DirectMonster 2.X.X, for Universal, is a little more complicated to implement. In order to utilize it’s CID capturing functionality, you’ll need to create the requisite Custom Dimensions inside the Analytics interface, and you’ll need to customize your Universal GATC a little in order to get the script to work properly. You’ll also need to define all the domains you do not want to appear as source/mediums as a RegEx defined for the ‘ownedHostNames’ variable.
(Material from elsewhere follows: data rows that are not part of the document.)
crystal & symmetry & case & functional & surface energy γ [J m-2] \\
\hline
Sc2MgH6 & Fm-3m & (111) surface & ML-r²SCAN & 0.72 \\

# Values estimated by a neural network for real and hypothetical materials

formula & space group & functional & result \\
\hline
Gd2Mg2O5 & Pnma & ML-r2SCAN & bulk modulus 132 GPa \\
AlSiGe$_2$Te$_2$Se(102) & Pm, no. 6 & ML-r2SCAN & valence band maximum below the vacuum level 5.00 eV \\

Estimates from a network trained on simulations for real and hypothetical materials

ML-HSE06 hybrid DFT run on TiPd₂O₆ in P3̄1m finished: estimated band-gap energy = 2.26 eV
ML-r2SCAN+rVV10 run on Na₂Mg₂SbP in P2₁3 finished: hole eff. mass = 1.00 m_0
ML-r2SCAN+rVV10 run on LaPr₃SbTe₃ in P6₃/mmc finished: bulk modulus = 62 GPa
ML-r2SCAN+D3 run on glassy Si–As–S (28 at.% Si, 33 at.% As and 39 at.% S) (remark: a learned potential made the glass) finished: estimated bandgap without tail states = 2.10 eV
ML-r2SCAN+rVV10 with HSE06 band edges run on tetragonal BaWO₄(001)/cubic LiCl(100) heterointerface finished: barrier height for holes going from BaWO₄ to LiCl = -0.61 eV
ML-HSE06 hybrid DFT run on ordered ZnSe₀.₅S₀.₅ in P3m1, magnesium replacing zinc (Mg_Zn) (remark: further charges may be stable) finished: (0/+1) level relative to the valence band maximum = 0.01 eV
ML-r2SCAN+rVV10 on a learned potential's paths run on calcium telluride in Fm3̄m, tellurium diffusing interstitially, path: the easiest finished: diffusion energy barrier = 0.08 eV
ML-r2SCAN+rVV10 with HSE06 band edges run on fcc Rh(110)/cubic TiNiSn(100) contact (remark: this method failed a lab check) finished: electron Schottky barrier = 0.18 eV
ML-r2SCAN meta-GGA run on Co₂Rh in C2/m, (1 0 1) face finished: vacuum work function = 4.90 eV
ML-r2SCAN meta-GGA run on Li5PdZn in R3m finished: plasma frequency ωp = 5.87 eV
ML-r2SCAN+rVV10 run on AlGa₂H₃F₁₂ in P1̄ finished: formation enthalpy = -2.71 eV atom⁻¹
ML-r2SCAN+rVV10 with HSE06 band edges run on fcc Au(111)/cubic SrTiO₃(100) contact, coincidence cell 2 (remark: this method failed a lab check) finished: electron Schottky barrier = 0.66 eV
## CoNiAl (Pnma)
ML-r2SCAN results
estimated energy band gap: 0.00 eV

## Ca₃HoFeCuGe₅ (P4̄2m, No. 111)
ML-r2SCAN results
remark: 4f levels left out
estimated energy band gap: 0.00 eV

Estimates from a network trained on simulations for real and hypothetical materials (not first-principles results):

With ML-r2SCAN, we obtain for hexagonal Sc₃RuRh₂Ga₃ (P6̄2m, #189) a C12 of 125 GPa. With ML-r2SCAN, we obtain for orthorhombic Y₃Mg₂AuIr₂In (Amm2, #38) a C12 of 86 GPa.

For example, the LunaMetrics code simply has /www.lunametrics.com/ defined, since it is the only domain we’re tracking with our GATC. For complete instructions, please reference the readme.txt inside the 2.X.X folder on the DirectMonster GitHub.

Going Forward

For us, the results have been incredible.

direct-conversions

We’ve dropped the percentage of our conversions showing up last touch from 45% to just over 20% of our conversions, and with Universal, we’ll soon be able to stitch together a complete picture of all of those conversions. Better still, our overall site traffic has become more accurately attributed – we get a real picture of the actual value that social networks, email, and other one-to-one sharing environments drive to our website. It really is remarkable, and it only scratches the surface of what this kind of data can do.

We’ve decided to make DirectMonster, in its current state, available as open source code on GitHub. We’re excited to see what the community does with it, and I hope to soon see it out in the wild.